Roberto Agodini and Mark Dynarski’s article “are experiments the only option? A look at dropout prevention programs” is published in The Review of Economics and Statistics 2004 volume 86, number 1 from page 180 to 194. Agodini and Dynarski determine the possibility of getting unbiased program impact estimates when propensity-score methods are used to determine dropout. This is done by comparing estimates derived using experimental methods with those derived from propensity-score methods. It is first recognized that experimental designs are valid enough in portraying the impacts of a program since the control and the treatment groups have similar observed and unobserved characteristics. However, conducting experimental studies in some settings such as when programs are not achieving the minimum capacity or in cases where treatment affects the entire population that would be qualified for program services. The propensity-score method is thus viewed as an alternative design that can evaluate programs and display similar impacts to those that would be attained if experimental methods are used. In this study, Agodini and Dynarski (p.180) seek to know the ability of propensity-score methods to duplicate experimental impacts of student absenteeism, dropout, self-esteem and educational aspirations. The authors also seek to know the extent to which propensity-score methods can replicate experimental impacts using less extensive data that is readily obtained for public use. Finally, the authors seek to determine the precision of propensity-score-based impacts estimates.

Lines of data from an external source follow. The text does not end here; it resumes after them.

Simulation summary

Calculations on tetragonal ordered Ta0.4Nb0.6 [I4/mmm] with r2SCAN+SOC yield a calculated band gap of 0.0 eV.
With HSE06+D3(BJ), we obtain for HfZrSe2Te2 [C2/m] a calculated band gap of 0.0 eV.
Calculations on trigonal ordered VS0.8Se1.2 [P3m1] (uniaxial strain ∥ [1-100]: -2.4%) with HSE06+D3(BJ) yield a calculated band gap of 0.0 eV.
With HSE06 hybrid DFT, we obtain for orthorhombic Si7C [Pmm2] (at the lattice parameters of Ge7C) a calculated band gap of 0.5 eV.
Calculations on trigonal GeSi10C5 [P3m1] (at a pressure of 4 GPa) with HSE06 hybrid DFT yield a calculated band gap of 0.0 eV.
Calculations on Cd3Pb2Se4Te [R3m] with HSE06 hybrid DFT yield a calculated band gap of 1.0 eV.
Calculations on monoclinic Pb2HgS2Te [Cm] with DFT-LDA yield a calculated band gap of 0.3 eV.
Calculations on orthorhombic Bi2TeO6 [Aea2] with TASK yield a calculated band gap of 2.4 eV.
With N12-SX, we obtain for hexagonal Pd2Se [P63/mmc] (at the lattice parameters of Pd2Te) a calculated band gap of 0.0 eV. Measurements on unstrained Pd2Se (phase not stated) find a band gap of 0 eV (a metal, no gap).
Calculations on CO2-I with HISS yield a calculated band gap of 9.6 eV.
Calculations on tetragonal CdAc2O4 [I4/mmm] with N12 yield a calculated band gap of 1.1 eV.
With DD-r2SCANH, we obtain for CsRbCa2Bi2 [P4mm] a calculated band gap of 1.9 eV.
With HSE06 hybrid DFT, we obtain for trigonal Hg2Cd4S3Se3 [P3m1] ((0001) biaxial strain, ε = +1.6%) a calculated band gap of 1.0 eV.
With HSE06@PBE, we obtain for orthorhombic ordered GaP0.2As0.8 [Imm2] a calculated band gap of 1.5 eV. Experimentally, GaP0.2As0.8 (alloy, F-43m) has a band gap of 1.67 eV (polycrystal, 1e+17 carriers per cm³, 300 K, direct, electroreflectance).
With WC, we obtain for orthorhombic C4H16Cl6N2Pt [Immm] (under uniaxial strain of -2.4% in the [100] direction, other dimensions fixed) a calculated band gap of 2.1 eV.
Calculations on hexagonal Sc3SnN2 [P63/mmc] with HSE06 hybrid DFT yield a calculated band gap of 0.0 eV.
{"compound": "one Cl atom replacing one O atom in a-InGaZnO4 cooled at a rate of 270 K ps⁻¹", "system": "per-site values, averaged", "method": "HSE06", "remark": "a learned potential made the glass; not checked against measurements; the sites that gave a value needn't be typical", "reaction energy of filling the O vacancy (negative if favourable) (from ½Cl2, charge 0 when empty and +1 when filled, Fermi level at the conduction band minimum) [eV]": -1.72, "reaction energy of filling the O vacancy (negative if favourable) (from ½Cl2, charge +2 when empty and +1 when filled, Fermi level at the conduction band minimum) [eV]": -1.93}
First-principles data

Q: What does DD-RSH-CAM give for a carbon-site vacancy in AlScCO (space group P63mc)?
A: The double donor level (+1/+2) above E_v is 1.97 eV and the double donor level (+1/+2) below E_c is 0.52 eV.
First-principles data

compound, symmetry, functional, result
Pb₂Bi₄Sb₂Te₁₁, R3̄m, HSE06, calculated band gap 0.95 eV
K₂AgBr₃F, Amm2, r²SCAN+rVV10, net magnetic moment 0.00 μB per atom
GeICl, P3m1, HSE06, calculated least direct gap 3.23 eV
CaCuI₃, P3̄m1, r²SCAN+rVV10, volume 34.2 Å³ per atom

an isolated F⁰–Si⁰ atom pair (pair energy minus the sum of the isolated-atom energies, lowest state found) was studied in scalar-relativistic Hartree-Fock (remark: not checked against measurements), where its interaction energy (0.8 Å apart) equals 75.44 eV, its interaction energy (0.9 Å apart) equals 39.84 eV, its interaction energy (1 Å apart) equals 19.44 eV, its interaction energy (1.1 Å apart) equals 7.939 eV, its interaction energy (1.2 Å apart) equals 1.580 eV and its interaction energy (1.3 Å apart) equals -1.808 eV.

Agodini and Dynarski (p 182) primarily conduct data analysis to determine the possibility of propensity-score methods replicating experimental methods in getting impacts of services programs. Data is obtained from the School Dropout Demonstration Assistance Program (SDDAP) as well as the National Education Longitudinal Study (NLES). SDDAP addresses the school dropout problem in the U.S. with a target on middle- and high school students. An experimental design was used to evaluate SDDAP targeted programs whereas a comparison design was used to evaluate SDDAP restructuring programs. For the experimental design, randomly assigned (to either a treatment or a control group) students were assessed. In the comparison design, the treatment groups were assigned to 16 SDDAP targeted programs in a random manner. Baseline evaluations were done and follow-up was conducted (two follow-ups for one cohort and one follow-up for the other cohort) and data was collected using detailed questionnaires as well as data from school records.

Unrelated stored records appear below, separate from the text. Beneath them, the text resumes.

DFT results

a dielectric-dependent hybrid + SOC predicts that the junction between KTa<sub>0.25</sub>Sb<sub>0.75</sub>O<sub>3</sub> and YScO<sub>3</sub> grown on KTa<sub>0.25</sub>Sb<sub>0.75</sub>O<sub>3</sub>(001) (remark: this method failed a lab check: barrier for electrons) has a CBO (YScO<sub>3</sub> relative to KTa<sub>0.25</sub>Sb<sub>0.75</sub>O<sub>3</sub>) of 4.09 eV.
HSE06 + SOC predicts that the junction between GaAs<sub>0.125</sub>P<sub>0.625</sub>Sb<sub>0.25</sub> and GaAs grown on GaAs(001) has a CBO (GaAs relative to GaAs<sub>0.125</sub>P<sub>0.625</sub>Sb<sub>0.25</sub>) of -0.303 eV, a VBO (GaAs<sub>0.125</sub>P<sub>0.625</sub>Sb<sub>0.25</sub> relative to GaAs) of 0.101 eV, a calculated energy gap of GaAs<sub>0.125</sub>P<sub>0.625</sub>Sb<sub>0.25</sub> of 1.51 eV and a calculated energy gap of GaAs of 1.30 eV.
HSE06 + SOC predicts that the junction between AlGaP (Al content 18.75%) and InAlP (In content 6.25%) grown on Al<sub>0.3125</sub>Ga<sub>0.6875</sub>P(001) has a CBO (In<sub>0.0625</sub>Al<sub>0.9375</sub>P relative to Al<sub>0.1875</sub>Ga<sub>0.8125</sub>P) of -0.476 eV, a VBO (Al<sub>0.1875</sub>Ga<sub>0.8125</sub>P relative to In<sub>0.0625</sub>Al<sub>0.9375</sub>P) of 0.396 eV, a calculated energy gap of Al<sub>0.1875</sub>Ga<sub>0.8125</sub>P of 2.24 eV and a calculated energy gap of In<sub>0.0625</sub>Al<sub>0.9375</sub>P of 2.16 eV.
HSE06 + SOC predicts that the junction between MgS<sub>0.4375</sub>Se<sub>0.4375</sub>Te<sub>0.125</sub> and Hg<sub>0.5625</sub>Zn<sub>0.4375</sub>S<sub>0.1875</sub>Se<sub>0.625</sub>Te<sub>0.1875</sub> grown on InP(001) has a CBO (Hg<sub>0.5625</sub>Zn<sub>0.4375</sub>S<sub>0.1875</sub>Se<sub>0.625</sub>Te<sub>0.1875</sub> relative to MgS<sub>0.4375</sub>Se<sub>0.4375</sub>Te<sub>0.125</sub>) of -1.65 eV, a VBO (MgS<sub>0.4375</sub>Se<sub>0.4375</sub>Te<sub>0.125</sub> relative to Hg<sub>0.5625</sub>Zn<sub>0.4375</sub>S<sub>0.1875</sub>Se<sub>0.625</sub>Te<sub>0.1875</sub>) of -0.917 eV, a calculated energy gap of MgS<sub>0.4375</sub>Se<sub>0.4375</sub>Te<sub>0.125</sub> of 3.21 eV and a calculated energy gap of Hg<sub>0.5625</sub>Zn<sub>0.4375</sub>S<sub>0.1875</sub>Se<sub>0.625</sub>Te<sub>0.1875</sub> of 0.644 eV.
HSE06 + SOC gives the junction between GaAs and InGaAs (In content 12.5%) grown on In<sub>0.0625</sub>Al<sub>0.9375</sub>As(001) a CBO (In<sub>0.125</sub>Ga<sub>0.875</sub>As relative to GaAs) of -0.143 eV, a VBO (GaAs relative to In<sub>0.125</sub>Ga<sub>0.875</sub>As) of -0.00296 eV, a calculated energy gap of GaAs of 1.20 eV and a calculated energy gap of In<sub>0.125</sub>Ga<sub>0.875</sub>As of 1.06 eV.
HSE06 + SOC predicts that the junction between Ge and SiGe (Ge content 90.625%) grown on Ge<sub>0.875</sub>Sn<sub>0.125</sub>(001) has a CBO (Si<sub>0.09375</sub>Ge<sub>0.90625</sub> relative to Ge) of 0.0806 eV, a VBO (Ge relative to Si<sub>0.09375</sub>Ge<sub>0.90625</sub>) of 0.0479 eV, a calculated energy gap of Ge of 0.401 eV and a calculated energy gap of Si<sub>0.09375</sub>Ge<sub>0.90625</sub> of 0.530 eV.
HSE06 + SOC gives the junction between GaSb and In<sub>0.8125</sub>Ga<sub>0.1875</sub>P<sub>0.8125</sub>Sb<sub>0.1875</sub> grown on Al<sub>0.375</sub>Ga<sub>0.625</sub>Sb(110) a CBO (In<sub>0.8125</sub>Ga<sub>0.1875</sub>P<sub>0.8125</sub>Sb<sub>0.1875</sub> relative to GaSb) of -0.719 eV, a VBO (GaSb relative to In<sub>0.8125</sub>Ga<sub>0.1875</sub>P<sub>0.8125</sub>Sb<sub>0.1875</sub>) of 0.569 eV, a calculated energy gap of GaSb of 0.538 eV and a calculated energy gap of In<sub>0.8125</sub>Ga<sub>0.1875</sub>P<sub>0.8125</sub>Sb<sub>0.1875</sub> of 0.388 eV.
HSE06 + SOC gives the junction between GaSb and Hg<sub>0.0625</sub>Zn<sub>0.125</sub>Cd<sub>0.8125</sub>Se grown on GaSb(110) (remark: this method failed a lab check: barrier for electrons) a CBO (Hg<sub>0.0625</sub>Zn<sub>0.125</sub>Cd<sub>0.8125</sub>Se relative to GaSb) of -0.706 eV.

Two comparison groups were selected using the propensity-score methods to match the sixteen treatment groups. One group was obtained from SDDAP restructuring programs whereas the second group was obtained from NELS data. The propensity-score matching helped in selecting a comparison group that had average similar characteristics to those of the treatment group and not an exact match. Agodini and Dynarski (p. 185) utilized the logit model estimates to determine comparison groups, followed by assignment of a propensity score to members of treatment groups as well as the equivalent comparison member and finally selecting the nearest neighbor from the comparison group and assigning to the treatment group subject. The t-test helped determine how similar propensity scores were for the treatment and comparison subjects. Further, an f-test helped in determining how similar the characteristics of the two groups were collective. A p-value greater than.05 for both tests indicated that the two groups matched well in their characteristics. Several characteristics were used to determine the eligibility of subjects and these included demographic characteristics, parental education, time use, school attendance and participation in school activities, the student’s background as well as academic performance of students among others. To determine standard errors in the experimental impacts, the authors used standard analytic formula whereas those of propensity-score were determined using bootstrap methods.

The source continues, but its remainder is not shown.